Burton first became CEO of Zale on an interim basis after the resignation of Mary Forte, who tried unsuccessfully during the 2005 holiday season to attract more upscale customers by selling more fashionable 14-karat gold and silver jewelry. The 2006 holiday season was not dazzling for Zale, either.
The jeweler had weak sales from merchandising missteps, which Burton had said she would change by revising the company's pricing strategy and customer service, and energizing its mall-based stores. She had also announced plans to close unprofitable stores.

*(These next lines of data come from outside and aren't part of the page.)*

{"compound": "RhCo6Ni", "space_group": "P4/mmm", "method": "PBEsol+DMFT", "maximum long-time d-shell magnetic moment in the paramagnetic phase [μ_B]": 0.835, "largest equal-time local magnetic moment of any d shell [μ_B]": 1.635, "quasiparticle mass enhancement": 2.191}
{"compound": "(110) CdSnBi2 surface", "space_group": "I-42d", "system": "film 9.5 angstroms in thickness", "method": "hybrid DFT (HSE06)", "calculated energy band gap [eV]": 0.39}
{"compound": "Sc2ZnAl3", "space_group": "R-3m", "method": "DFT (r2SCAN)", "density of states within about 0.4 eV of the Fermi energy [states/eV per atom]": 0.626}
{"compound": "(110) V3Ru2 surface", "space_group": "P4/mmm", "system": "film 6.3 angstroms in thickness", "method": "hybrid DFT (HSE06)", "remark": "doubtful", "density of states within about 0.2 eV of the Fermi energy [states/eV per atom]": 0.581}
{"compound": "Nb5Ge3", "space_group": "P63/mcm", "system": "neutral Ge interstitial, 32-atom cell", "method": "DFT-LDA", "density of states within about 0.4 eV of the Fermi energy [states/eV per atom]": 0.616}
{"compound": "FeCu4SeS3", "space_group": "Cm", "method": "hybrid DFT (HSE06)", "calculated energy band gap [eV]": 0.00}
{"compound": "Sn2Ge2Si3", "space_group": "Cm", "system": "neutral Si vacancy (site 6 of 6), 42-atom supercell, referenced to the pure elements", "method": "DFT (PBEsol)", "remark": "doubtful: a label or description may not fit the structure that was computed", "formation energy [eV]": 1.26}
{"compound": "(110) Bi3InSe6 surface", "space_group": "Cmc2_1", "system": "film 8.9 angstroms in thickness", "measured": "Bi1.5In0.5Se3 (alloy, R-3m): band gap 0.6 eV (film, optical)", "method": "SCAN+rVV10", "calculated energy band gap [eV]": 1.32}
{"compound": "(110) MnP-type zirconium monotelluride surface", "system": "film 5.0 angstroms in thickness", "method": "DFT (PBEsol)", "E_vac − E_F [eV]": 4.00}
{"compound": "ordered InP0.5Sb0.5", "space_group": "P1", "system": "S replacing Sb (site 2 of 2), 1 out of 9", "method": "DFT (r2SCAN)", "remark": "doubtful", "substitution energy E_sub [eV]": -0.37}
{"compound": "Sc3Ir2Ga3", "space_group": "P31m", "system": "Lu replacing Sc, 1 out of 9", "method": "DFT (r2SCAN)", "length of lattice vector a [Å]": 6.985, "c-axis lattice parameter [Å]": 3.409, "avg. dopant–NN distance (4 neighbors) [Å]": 2.791, "volumetric strain based on volume per atom [%]": 1.213}
{"compound": "Nb5Te", "space_group": "Cmmm", "method": "DFT (r2SCAN)", "density of states within about 0.2 eV of the Fermi energy [states/eV per atom]": 0.638}
{"compound": "La2PtCu3", "space_group": "Fmmm", "system": "Au substituting for Pt, 1 in 6", "method": "DFT (PBEsol)", "density of states within about 0.4 eV of the Fermi energy [states/eV per atom]": 0.626}
{"compound": "MoReSn2S8", "space_group": "P1", "system": "In replacing Sn (site 1 of 2), 1 out of 6", "method": "r²SCAN+rVV10", "substitution energy E_sub [eV]": -0.03}
{"compound": "InGaAl4Sb6", "space_group": "Pm", "system": "neutral Al on the In site, 48-atom supercell, referenced to the pure elements", "method": "DFT (r2SCAN)", "formation energy [eV]": -0.14}
{"compound": "NbMo3N4", "space_group": "P3m1", "system": "C replacing N (site 4 of 8), x_C = 4.17%", "method": "DFT (r2SCAN)", "length of lattice vector a [Å]": 2.874, "c-axis lattice parameter [Å]": 22.88, "avg. dopant–NN distance (6 neighbors) [Å]": 2.210, "volumetric strain based on volume per atom [%]": 0.336}
{"compound": "Ti2Cr2AlGa11", "space_group": "Fmm2", "method": "DFT (PBEsol)", "average nearest-neighbor distance around Ga (CN = 12) [Å]": 2.764}
{"compound": "In2Ga4P5Sb", "space_group": "Cm", "system": "neutral In vacancy (next to 4 P), supercell size: 36 atoms", "method": "r²SCAN0", "remark": "doubtful", "total magnetization of the cell [μ_B]": 1}
{"compound": "(001) gallium(III) antimonide surface", "space_group": "P4_2/mnm", "system": "film 8.7 angstroms in thickness", "measured": "GaSb (F-43m): electron affinity 4.03 eV", "method": "vdW-DF-cx", "electron affinity (EA) [eV]": 4.03}
{"compound": "AcSbOSe2", "space_group": "P4/nmm", "system": "2D slab, 2-layer slab", "method": "TASK", "electron affinity (EA) [eV]": 4.82}
{"compound": "MgZnAl4O8", "space_group": "R3m", "system": "neutral Zn vacancy, supercell size: 56 atoms", "method": "mBJ", "total magnetization of the cell [μ_B]": 2, "largest local magnetic moment (spin contribution) [μ_B]": 0.413}
{"compound": "Ca2MgAu", "space_group": "P4/mmm", "method": "PET-OMAD-S (machine-learned potential)", "V/N [Å3/atom]": 26.1}
{"compound": "Sn4S7Te", "space_group": "Pm", "method": "rVV10", "density of states within about 0.4 eV of the Fermi energy [states/eV per atom]": 0.159, "shear modulus (VRH average) [GPa]": 18.27, "Hill Young's modulus E_H [GPa]": 46.53, "Hill-averaged Poisson ratio": 0.273}
{"compound": "MnSeTe", "space_group": "P3m1", "system": "sheet, 3 layers", "method": "SCAN+rVV10", "remark": "doubtful", "E_vac − E_F [eV]": 4.86}
{"compound": "VPt4Ni3", "space_group": "I4/mmm", "system": "neutral H interstitial, 32-atom cell", "method": "HISS", "remark": "doubtful", "total magnetization of the cell [μ_B]": 19.09}
{"compound": "BaPb3", "space_group": "R-3m", "system": "(0001) surface, 5.7 Å film", "method": "DFT-LDA", "E_vac − E_F [eV]": 2.97}
{"compound": "Ti3Al", "space_group": "Pmmn", "system": "(100) surface, 9.2 Å film", "method": "DFT (r2SCAN)", "surface energy σ [J m-2]": 2.07}
{"compound": "(0001) RuRh surface", "space_group": "P-3m1", "system": "film 17.1 angstroms in thickness", "method": "DFT (PBEsol)", "surface energy σ [J m-2]": 2.22}
{"compound": "MgTiF6", "space_group": "Fm-3m", "system": "Ca substituting for Mg, 1 in 8", "method": "DFT (PBEsol)", "substitution energy E_sub [eV]": -0.98}
{"compound": "TaRuCoZn", "space_group": "F-43m", "system": "Pt replacing Ru, 1 out of 8", "method": "DFT-LDA", "density of states within about 0.4 eV of the Fermi energy [states/eV per atom]": 0.479}
{"compound": "Mg4Rh2Ag3", "space_group": "P-3m1", "method": "DFT (PBEsol)", "density of states within about 0.4 eV of the Fermi energy [states/eV per atom]": 0.310}
{"compound": "W3SeS", "space_group": "Cmcm", "method": "TPSS", "remark": "doubtful: it includes the strain energy of another functional's geometry", "formation energy from the elements [eV atom⁻¹]": 0.06}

Under Burton's leadership, the company shook up its management team, cutting some brand president positions to streamline operations.
But its core, mid-tier jewelry business has remained challenging for Zale as consumers grapple with rising gas and food prices, a housing slowdown and a credit crunch.
And like rival chain Kay Jewelers, owned by Britain's Signet Group Plc SIG.L, Zale faces competition at the lower end as discounters like Wal-Mart Stores Inc ( WMT.N ), Target Corp ( TGT.N ) and Costco Wholesale Corp ( COST.O ) sell more jewelry.
At the same time, some consumers are shopping at higher-end stores such as Tiffany & Co ( TIF.N ), Bulgari SpA BULG.MI and Van Cleef & Arpels.
In November, Zale reported a wider first-quarter loss and warned about the key holiday selling season.
"Competitively they have to try to find a way to differentiate themselves, whether its on merchandise or some combination of customer service and merchandise," Bettinger said. "They're in the middle market, which is fine, but they have to be careful that Wal-Mart and Target don't start to chip away at their share." Children's Place said its interim CEO Chuck Crovitz would oversee its management team until it names a permanent replacement for Goldberg.
The company's shares have fallen almost 60 percent this year as its Chief Executive Ezra Dabah stepped down in September and its financial auditors resigned. Children's Place also said in October it was exploring strategic options.
Zale shares were down 2.2 percent at $16.22 on the New York Stock Exchange, and Children's Place shares were down 2 percent at $27.00, both underperforming the Standard & Poor's Retail Index .RLX, which was down 0.9 percent.